Data Warehousing Business Intelligence Predictive Analytics
Today, the performance and scale of nearly every data warehouse in production is throttled — by its underlying storage infrastructure
The traditional work of data warehousing and business intelligence teams is difficult enough. Supporting the rapid growth of mainstream and mobile business intelligence, enabling hundreds of simultaneous BI users, asking complex business questions dozens of times a day, while also meeting the organization’s demand for more frequent data warehouse refresh cycles (typically 3-5 times per day) makes the decision about the storage layer of your data warehousing environments a critical architectural and operational choice. Today, the ability to add more users, more data and more BI functionality to a production data warehouse is usually limited by the performance of the underlying storage: something no database administrator, ultimately, can tune their way around.
And new demands on data warehouses — the addition of semi-structured textual data, real-time streaming data sets, IO-intensive predictive algorithms and statistical and non-statistical in-database analytics — bring conventional enterprise storage and upstart hybrid arrays to their knees, compromising the entire data warehousing environment, and damaging the credibility of the IT organization with data-hungry end-users.
Modern data warehousing, business intelligence and predictive analytics require scalable, high-performance storage engines that are designed for the unique requirements of ultra high-volume query processing, and the particular methods that conventional relational database management systems (RDBMS) and text processing environments use to process queries against large volumes of structured and semi-structured data. High-performance query-intensive computing requires:
- the right mix of flash storage and fast-read/fast-write hard disk drives
- automatic tuning of the storage performance for the actual query demand present at any moment in time, regardless of the limitations and gaps in the DBMS indexing strategies
- built-in support, without manual tuning and intervention, for the simultaneous mixed workloads that characterize modern data warehouses: insert- and update-oriented extraction, transformation and loading (ETL) workloads, read/write-intensive query-oriented workloads, and the complex high-throughput “I/O storms” created by algorithmically-intensive statistical and predictive analyses.
Conventional enterprise storage arrays, and integration-based hybrid storage arrays that depend on commodity hard drives for their capacity, cannot meet the rapidly-escalating demands for performance, throughput and capacity in modern data warehousing environments.
And those demands cannot be met economically by exotic alternatives like pure-SSD storage and in-memory database environments, both of which are responses to the failure of conventional enterprise storage arrays, rather than appropriate solutions to otherwise-unsolvable problems.
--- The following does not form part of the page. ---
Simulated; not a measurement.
{"reaction": "WF5(OMe) → WF5 + OMe", "what": "Loss of OMe from pentafluoro(methoxo)tungsten as a radical, in the gas", "ligands": {"OMe": "methoxo"}, "about": "Each species is calculated as one uncharged molecule in vacuum, in its lowest form found, whatever its form in a real solid, liquid or vapour. Molecules are chosen to fill series, and some have never been made.", "series": ["Loss of X from WF5X as a radical, in the gas", "Loss of OMe from W(OMe)Z5 as a radical, in the gas"], "method": {"program": "The DFT code, in Gaussian basis sets, with all electrons and scalar relativity (X2C).", "structures": "Shapes, conformers and spins were searched with the learned potential OrbMol-v2. The lowest few of each spin were then relaxed in PBE0-D3(BJ), which also gave the harmonic vibrations. That used x2c-TZVPPall on C and H, and the energies' basis on other atoms.", "energies": "Single points on those structures, each with a search for lower electronic states, in x2c-TZVPPall (quadruple zeta from K on) with added diffuse functions, and with no counterpoise correction. Open shells are unrestricted, and so is a singlet where that lowers it. Each species has the spin that is lowest in ωB97M-V, which is the main method. ωB97M(2) is a double hybrid. Its second-order term can fail badly for a partly filled d shell, above all in the first row.", "CCSD(T)": "On restricted Hartree–Fock orbitals, in x2c-TZVPPall, plus MP2's change on going to x2c-QZVPPall with added diffuse functions. Hf to Hg instead have cc-pwCVTZ-PP and cc-pwCVQZ-PP, with core potentials. The valence is correlated, with any shells just under it, and the rest is frozen. It isn't extrapolated to a complete basis.", "thermal_terms": "An ideal gas at 1 bar, of rigid rotors with PBE0-D3(BJ)'s unscaled harmonic vibrations. The entropy of modes under about 100 cm⁻¹ is damped by Grimme's formula. Only one conformer counts, so entropies and free energies of floppy molecules are rough. All the methods share these terms, and the spin–orbit shift.", "charges_and_bond_orders": "Intrinsic charges and spin populations come from the DFT code's own form of intrinsic atomic orbitals, and bond orders are Wiberg–Mayer indices in similar orbitals.", "spin_orbit_coupling": "Its shift is that of self-consistent two-component PBE0, in a triple-zeta basis with spin–orbit core potentials on heavy atoms. A light degenerate radical has its first-order lowering instead, and a free F, Cl or Br atom has its hydride's shift plus that lowering (an atom's from the DFT code's built-in PBE atom)."}, "check_against_measurements": "This reaction counts as unchecked, as the check had too few cases like it. On 30 measured transition metals' bond enthalpies (nearly all to F, Cl or methyl, and none of them to Zr or Hf), ωB97M-V is off by a mean of 18 kJ/mol (4.8%), and passes the marks that were set beforehand.", "check_of_the_search": "Of 139 random reactions that were searched again, with 2.5 times the effort and other random starts, 0 of 263 species and 2 of 32 saddles came out over 4 kJ/mol lower. The largest fall in a barrier was 41 kJ/mol (13%). The reaction enthalpies moved by a mean of 0.1 kJ/mol (0.04%). That leaves out 1 whose repeat hadn't ended.", "doubts": ["Some of these results are doubtful; see the notes after them."], "products_less_reactants": {"enthalpy_at_298_K_kJ_per_mol": {"ωB97M-V": 358.6, "PBE0-D3(BJ)": 364.4, "r²SCAN-D4": 392.4, "ωB97M(2)": 383.7, "CCSD(T)": 389.3}, "agreement": "The 5 values agree on its sign. They span 34 kJ/mol, or 9% of ωB97M-V's.", "its_parts_kJ_per_mol": {"ωB97M-V electronic energy": 382.8, "spin–orbit shift": -8.8, "PBE0-D3(BJ) zero-point energy": -19.1, "heating to 298 K": 3.8}, "PBE0-D3(BJ)_entropy_at_298_K_J_per_mol_K": 184, "ωB97M-V_Gibbs_energy_at_1_bar_kJ_per_mol": {"298 K": 304, "500 K": 266, "700 K": 228}, "D3(BJ)_dispersion's_part_of_PBE0's_value_kJ_per_mol": 8.3}, "the_broken_bond_in_PBE0-D3(BJ)": {"ligand": "OMe", "distances_Å": {"W–O": 1.81}, "bond_order": 1.12, "relaxed_force_constant_N_per_m": 511, "ligand's_intrinsic_charge_e": -0.14, "ligand's_Bader_charge_e": -0.38, "electronic_energy_to_part_the_unrelaxed_fragments_kJ_per_mol": 495, "their_relaxation_afterwards_kJ_per_mol": {"the rest": -100, "the ligand": -6}}, "ceilings_on_the_rate": {"method": "A rough ceiling, as no path was searched: the equilibrium constant, times the rate at which the two products would rejoin if every collision of hard spheres 5 Å across did so, and at most kT/h. A barrier to rejoining, a change of spin or the need to line up makes the real rate lower, perhaps by powers of ten. It's the forward rate alone, in the high-pressure limit, so a small molecule at a reactor's pressure can be far slower, and a surface far faster. The rates aren't checked against measurements, and an error of 10 kJ/mol changes one 8-fold at 300 °C. The methods share their entropies, whose error can be tenfold too, and isn't in the spread.", "200 °C": {"log10_of_the_rate_per_s": {"ωB97M-V": -20.0, "PBE0-D3(BJ)": -20.7, "r²SCAN-D4": -23.8, "ωB97M(2)": -22.8, "CCSD(T)": -23.4}, "spread_across_methods_in_powers_of_ten": 3.7, "in_ωB97M-V": {"set_by": "the products' parting", "ΔH_kJ_per_mol": 358, "log10_of_the_prefactor_of_exp(−ΔH/RT)_per_s": 19.5}}, "300 °C": {"log10_of_the_rate_per_s": {"ωB97M-V": -13.1, "PBE0-D3(BJ)": -13.7, "r²SCAN-D4": -16.2, "ωB97M(2)": -15.4, "CCSD(T)": -15.9}, "spread_across_methods_in_powers_of_ten": 3.1, "in_ωB97M-V": {"set_by": "the products' parting", "ΔH_kJ_per_mol": 357, "log10_of_the_prefactor_of_exp(−ΔH/RT)_per_s": 19.4}}, "400 °C": {"log10_of_the_rate_per_s": {"ωB97M-V": -8.3, "PBE0-D3(BJ)": -8.8, "r²SCAN-D4": -10.9, "ωB97M(2)": -10.3, "CCSD(T)": -10.7}, "spread_across_methods_in_powers_of_ten": 2.6, "in_ωB97M-V": {"set_by": "the products' parting", "ΔH_kJ_per_mol": 356, "log10_of_the_prefactor_of_exp(−ΔH/RT)_per_s": 19.3}}}, "species": [{"species": "WF5(OMe)", "name": "pentafluoro(methoxo)tungsten", "formula": "CH3F5OW", "spin": "singlet", "starts_relaxed": {"by the learned potential": 24, "by DFT, until clearly higher": 2}, "in_PBE0-D3(BJ)": {"bonds_to_the_centre": [{"ligand": "F", "count": 4, "distances_Å": {"W–F": 1.842}, "bond_order": 0.79, "relaxed_force_constant_N_per_m": 483, "ligand's_intrinsic_charge_e": -0.44}, {"ligand": "F", "count": 1, "distances_Å": {"W–F": 1.857}, "bond_order": 0.76, "relaxed_force_constant_N_per_m": 431, "ligand's_intrinsic_charge_e": -0.46}, {"ligand": "OMe", "count": 1, "distances_Å": {"W–O": 1.81}, "bond_order": 1.12, "relaxed_force_constant_N_per_m": 511, "ligand's_intrinsic_charge_e": -0.14}], "angles_degrees": {"F–W–F": [86, 87, 88, 89, 91, 93, 174, 178], "F–W–O": [87, 92, 93, 95, 172]}, "centre's_charge_e": {"intrinsic": 2.38, "Bader": 3.49}, "dipole_moment_D": 4.63, "highest_filled_level_eV": -10.38, "orbital_gap_eV": 6.75, "zero_point_energy_kJ_per_mol": 142.5, "entropy_at_298_K_J_per_mol_K": 423, "strongest_harmonic_infrared_bands_[cm⁻¹,km/mol]": [[578, 53], [666, 146], [689, 506], [740, 104], [1204, 341]], "atoms_Å": "W 0.000 0.000 0.000; F 0.322 0.225 -1.799; F -1.829 -0.052 -0.248; F -0.382 -0.219 1.804; F -0.003 -1.829 -0.269; F -0.145 1.835 0.155; C 2.767 -0.142 1.420; O 1.747 -0.001 0.472; H 3.319 -1.059 1.212; H 3.435 0.717 1.351; H 2.319 -0.191 2.415"}}, {"species": "WF5", "name": "tungsten pentafluoride", "formula": "F5W", "spin": "doublet", "⟨S²⟩_in_ωB97M-V": 0.752, "starts_relaxed": {"by the learned potential": 16, "by DFT, until clearly higher": 5}, "in_PBE0-D3(BJ)": {"bonds_to_the_centre": [{"ligand": "F", "count": 2, "distances_Å": {"W–F": 1.826}, "bond_order": 0.88, "relaxed_force_constant_N_per_m": 272, "ligand's_intrinsic_charge_e": -0.42}, {"ligand": "F", "count": 2, "distances_Å": {"W–F": 1.882}, "bond_order": 0.73, "relaxed_force_constant_N_per_m": 450, "ligand's_intrinsic_charge_e": -0.5}, {"ligand": "F", "count": 1, "distances_Å": {"W–F": 1.805}, "bond_order": 0.89, "relaxed_force_constant_N_per_m": 545, "ligand's_intrinsic_charge_e": -0.4}], "angles_degrees": {"F–W–F": [90, 109, 125, 126, 179]}, "centre's_charge_e": {"intrinsic": 2.25, "Bader": 3.08}, "centre's_intrinsic_spin_population": 0.84, "dipole_moment_D": 0.73, "highest_filled_level_eV": -6.92, "orbital_gap_eV": 3.11, "zero_point_energy_kJ_per_mol": 27.9, "entropy_at_298_K_J_per_mol_K": 373, "strongest_harmonic_infrared_bands_[cm⁻¹,km/mol]": [[194, 22], [647, 177], [663, 285], [748, 157], [760, 21]], "atoms_Å": "W 0.000 0.000 0.000; F -0.777 -0.632 -1.526; F -0.736 -1.440 0.963; F 1.660 -0.736 0.181; F 0.746 1.425 -0.978; F -0.762 1.170 1.144"}}, {"species": "OMe", "name": "methoxyl radical", "formula": "CH3O", "smiles": "C[O]", "spin": "doublet", "⟨S²⟩_in_ωB97M-V": 0.754}], "notes_on_the_results": {"doubts": ["ωB97M-V's reaction energy is 31 kJ/mol below CCSD(T)'s 413 (both electronic), so the main value is unsure."]}, "run_times": ["search over shapes, conformers and spins, with the learned potential OrbMol-v2, 3 runs (5 to 11 atoms): 16 to 40 s each on 4 vCPUs (AMD EPYC, Intel Xeon).", "PBE0-D3(BJ) relaxations and vibrations, in the DFT code (11 atoms): 371 s on 8 vCPUs (AMD EPYC).", "single points in four functionals, with PBE0's charges and bond orders, in the DFT code (11 atoms): 111 s on 8 vCPUs (AMD EPYC).", "PBE0-D3(BJ) relaxations and vibrations, in the DFT code, 2 runs (5 to 6 atoms): 26 to 1,628 s each on 4 vCPUs (AMD EPYC).", "single points in four functionals, with PBE0's charges and bond orders, in the DFT code, 2 runs (5 to 6 atoms): 17 to 118 s each on 4 vCPUs (AMD EPYC).", "PBE0 single points without and with spin–orbit coupling, in the DFT code, 3 runs (5 to 11 atoms): 7 to 35 s each on 4 vCPUs (AMD EPYC).", "CCSD(T) in a triple-zeta basis, and MP2 in a quadruple-zeta one, in the DFT code, 2 runs (6 to 11 atoms): 270 to 285 s each on 16 vCPUs (AMD EPYC).", "CCSD(T) in a triple-zeta basis, and MP2 in a quadruple-zeta one, in the DFT code (5 atoms): 16 s on 4 vCPUs (AMD EPYC).", "PBE0-D3(BJ) single points of the two unrelaxed fragments, in the DFT code (6 atoms): 26 s on 4 vCPUs (AMD EPYC)."]}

Throwing millions of dollars in exotic hardware at a storage problem simply doesn’t make economic sense when cost-effective alternatives exist, and are proven to work as well or better than the exotic alternatives.
X-IO’s Intelligent Storage Element (ISE) is ideally suited for both conventional data warehousing and business intelligence environments, as well as leading-edge predictive and statistical analysis applications. The ISE’s Continuous Adaptive Data Placement (CADP) engine ensures, at every moment, that all in-demand BI data sets are resident in super-fast enterprise-grade solid state storage, while simultaneously providing the industry’s best serialized-read storage performance, for the table scans that, inevitably, appear in even the most carefully-tuned data warehouse workload. In X-IO environments, DBAs spend time adding new capabilities to the data warehousing environment, rather than attempting — often, with mixed success — to tune their way around intractable storage problems, and storage administrators spend their time working on other problems, rather than supporting frustrated DBAs.
The ISE’s patented self-healing storage features mean that data warehouses are never subject to unplanned downtime due to drive failures or data loss.
The ISE’s active-active mirroring capability allows organizations to run fault-tolerant data warehouse clusters: mirrored pairs of ISEs ensure that the data warehouses’s underlying data set is always available.